Incremental Self-training for Semi-supervised Learning

Jifeng Guo,Zhulin Liu,Tong Zhang,C. L. Philip Chen
2024-04-14
Abstract:Semi-supervised learning provides a solution to reduce the dependency of machine learning on labeled data. As one of the efficient semi-supervised techniques, self-training (ST) has received increasing attention. Several advancements have emerged to address challenges associated with noisy pseudo-labels. Previous works on self-training acknowledge the importance of unlabeled data but have not delved into their efficient utilization, nor have they paid attention to the problem of high time consumption caused by iterative learning. This paper proposes Incremental Self-training (IST) for semi-supervised learning to fill these gaps. Unlike ST, which processes all data indiscriminately, IST processes data in batches and priority assigns pseudo-labels to unlabeled samples with high certainty. Then, it processes the data around the decision boundary after the model is stabilized, enhancing classifier performance. Our IST is simple yet effective and fits existing self-training-based semi-supervised learning methods. We verify the proposed IST on five datasets and two types of backbone, effectively improving the recognition accuracy and learning speed. Significantly, it outperforms state-of-the-art competitors on three challenging image classification tasks.
Machine Learning
What problem does this paper attempt to address?

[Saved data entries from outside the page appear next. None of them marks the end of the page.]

Simulation summary

CoPd2Al3 (P4/mmm) by GGA-PBEsol -> cell parameter a 2.903 Å, length of lattice vector c 9.371 Å, mass per unit volume 7.415 g cm⁻³, average distance from each atom to its closest neighbor 2.553 Å, shortest nearest-neighbor distance 2.472 Å
Ba2TiSnO6 (Pmm2), P substituting for O (site 1 of 5), 1 in 24 by HSE -> cell parameter a 4.071 Å, b-axis length 8.058 Å, length of lattice vector c 4.238 Å, avg. dopant–NN distance 2.322 Å, atomic volume change ΔΩ/Ω0 3.379 %
monoclinic Br5 Li2 Mn1 (Cm) by HSE -> cell parameter a 10.66 Å, b-axis length 8.707 Å, length of lattice vector c 6.275 Å
hexagonal C2 Si1 Ti2 W1 (P6₃/mmc), Ga-on-Si substitution (Ga_{Si}), on 1 of 8 sublattice sites by r²SCAN -> cell parameter a 3.078 Å, length of lattice vector c 17.59 Å, ⟨d⟩ from the doped site to its 6 NNs 2.729 Å, atomic volume change ΔΩ/Ω0 0.422 %
hexagonal ordered In₀.₂₅Ga₀.₇₅Se (P6₃mc), Si-on-Ga substitution (Si_{Ga}) (site 3 of 3), on 1 of 18 sublattice sites by r2SCAN+D3(BJ) -> cell parameter a 3.819 Å, length of lattice vector c 32.48 Å, ⟨d⟩ from the doped site to its 4 NNs 2.375 Å, atomic volume change ΔΩ/Ω0 -0.383 %
monoclinic Hg1 Se2 Tl2 (P2₁/c) by r²SCAN -> cell parameter a 4.233 Å, b-axis length 11.61 Å, length of lattice vector c 6.388 Å
triclinic As1 H2 K2 P1 (P1) by GGA-PBEsol -> cell parameter a 4.987 Å, b-axis length 5.971 Å, length of lattice vector c 6.013 Å, mass per unit volume 2.024 g cm⁻³, average distance from each atom to its closest neighbor 1.892 Å, average nearest-neighbor distance for phosphorus atoms 1.463 Å
hexagonal Ag4 Mg6 Y1 (P-6m2), Au-on-Mg substitution (Au_{Mg}) (4-fold site), on 1 of 18 sublattice sites by r²SCAN -> cell parameter a 8.547 Å, length of lattice vector c 3.657 Å, ⟨d⟩ from the doped site to its 4 NNs 2.815 Å, atomic volume change ΔΩ/Ω0 -0.964 %
Zr3PtNiAuZn3 (P3) by r²SCAN -> cell parameter a 7.135 Å, length of lattice vector c 3.465 Å
orthorhombic Ba₂SiO₄ (Pnma), In-on-Si substitution (In_{Si}), on 1 of 4 sublattice sites by HSE -> cell parameter a 7.592 Å, b-axis length 5.710 Å, length of lattice vector c 10.83 Å, ⟨d⟩ from the doped site to its 4 NNs 2.040 Å, atomic volume change ΔΩ/Ω0 4.631 %
MgAu8Al2 (P-1), Hg substituting for Al, 1 in 6 by r²SCAN -> cell parameter a 4.063 Å, b-axis length 6.672 Å, length of lattice vector c 7.674 Å, ⟨d⟩ from the doped site to its 12 NNs 2.971 Å, atomic volume change ΔΩ/Ω0 1.644 %
monoclinic ordered Bi₂S₀.₅Te₂.₅ (Cm) by HSE06+D3 -> cell parameter a 20.89 Å, b-axis length 4.318 Å, length of lattice vector c 7.467 Å, mass per unit volume 7.483 g cm⁻³, average distance from each atom to its closest neighbor 2.972 Å, conventional-cell β 97.05 deg
rhombohedral Al4 Co2 Ir1 Ni1 (R-3m), Zn-on-Al substitution (Zn_{Al}) (next to 6 Al, 4 Co, 3 Ir and 1 Ni), on 1 of 16 sublattice sites by GGA-PBEsol -> cell parameter a 4.084 Å, length of lattice vector c 20.00 Å, ⟨d⟩ from the doped site to its 14 NNs 2.685 Å, atomic volume change ΔΩ/Ω0 -0.033 %
Ca2Ag4ZnAl3 (P-4m2) by r²SCAN -> cell parameter a 4.319 Å, length of lattice vector c 11.04 Å
AgCu9 (C2/m) by r²SCAN -> cell parameter a 8.130 Å, b-axis length 3.641 Å, length of lattice vector c 8.137 Å, mass per unit volume 9.372 g cm⁻³, average distance from each atom to its closest neighbor 2.513 Å, conventional-cell β 90.28 deg
6R-TaS₂, Au-on-Ta substitution (Au_{Ta}) (site 1 of 2), on 1 of 8 sublattice sites by r2SCAN+rVV10 -> cell parameter a 3.377 Å, length of lattice vector c 35.91 Å, ⟨d⟩ from the doped site to its 6 NNs 2.548 Å, atomic volume change ΔΩ/Ω0 2.205 %
orthorhombic Al2 C3 Th2 (Pnnm) by r²SCAN -> cell parameter a 5.434 Å, b-axis length 11.59 Å, length of lattice vector c 3.510 Å, mass per unit volume 8.321 g cm⁻³, average distance from each atom to its closest neighbor 2.189 Å, shortest nearest-neighbor distance 1.973 Å
monoclinic Ge4 La1 Rh2 Y1 (C2/m) by r²SCAN (remark: doubtful: a label or description may not fit the structure that was computed) -> cell parameter a 16.67 Å
cubic Ce1 Mn1 Ni4 (F-43m), Er-on-Ce substitution (Er_{Ce}), on 1 of 4 sublattice sites by GGA-PBEsol -> cell parameter a 6.832 Å, ⟨d⟩ from the doped site to its 16 NNs 2.850 Å, atomic volume change ΔΩ/Ω0 -0.589 %
Lu2Te3 (R-3), Sc substituting for Lu (site 2 of 3), 1 in 12 by r²SCAN -> cell parameter a 7.410 Å, length of lattice vector c 21.22 Å, ⟨d⟩ from the doped site to its 6 NNs 2.951 Å, atomic volume change ΔΩ/Ω0 -0.867 %
chalcopyrite ZnSnAs₂, Sc-on-Zn substitution (Sc_{Zn}), doped with 10% scandium by r²SCAN -> cell parameter a 5.903 Å, length of lattice vector c 11.86 Å, ⟨d⟩ from the doped site to its 4 NNs 2.632 Å, atomic volume change ΔΩ/Ω0 2.106 %
SiO2 (I-42d), Mg substituting for Si, 1 in 16 by r²SCAN -> cell parameter a 4.972 Å, length of lattice vector c 7.503 Å, ⟨d⟩ from the doped site to its 4 NNs 1.888 Å, atomic volume change ΔΩ/Ω0 3.579 %
monoclinic I3 Nb1 Te1 (P2/c) by r2SCAN+D3(BJ) -> cell parameter a 7.166 Å, b-axis length 7.476 Å, length of lattice vector c 13.52 Å, mass per unit volume 5.574 g cm⁻³, average distance from each atom to its closest neighbor 2.795 Å, conventional-cell β 98.50 deg
trigonal Al1 In5 P5 Sb1 (P3m1), S-on-P substitution (S_{P}) (site 2 of 5), on 1 of 15 sublattice sites by r²SCAN -> cell parameter a 4.223 Å, length of lattice vector c 20.55 Å, ⟨d⟩ from the doped site to its 4 NNs 2.625 Å, atomic volume change ΔΩ/Ω0 0.568 %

The paper aims to address several key issues in self-training methods for semi-supervised learning: 1. **Pseudo-label noise problem**: Traditional self-training methods may generate incorrect pseudo-labels during the iterative process, leading to a decline in model performance. 2. **Insufficient utilization of unlabeled data**: Existing works, although emphasizing the importance of unlabeled data, fail to effectively utilize these data. 3. **High time consumption**: Multiple queries and clustering operations during the iterative learning process result in prolonged training time. To tackle these issues, the paper proposes the Incremental Self-training (IST) method. IST improves traditional self-training methods in the following ways: - **Batch processing of unlabeled data**: IST first clusters all unlabeled samples and prioritizes assigning pseudo-labels to easily classifiable samples based on the clustering results, thereby enhancing the early performance of the base classifier. - **Introduction of a sequential query list**: By forming a query list based on sample certainty, IST reduces multiple clustering and query operations, thus accelerating the iterative learning process. - **Utilization of samples near the decision boundary**: After the model stabilizes, IST focuses on handling samples near the decision boundary, further improving classifier performance. Experimental results show that IST significantly improves recognition accuracy and reduces training time on multiple benchmark datasets, outperforming existing state-of-the-art methods.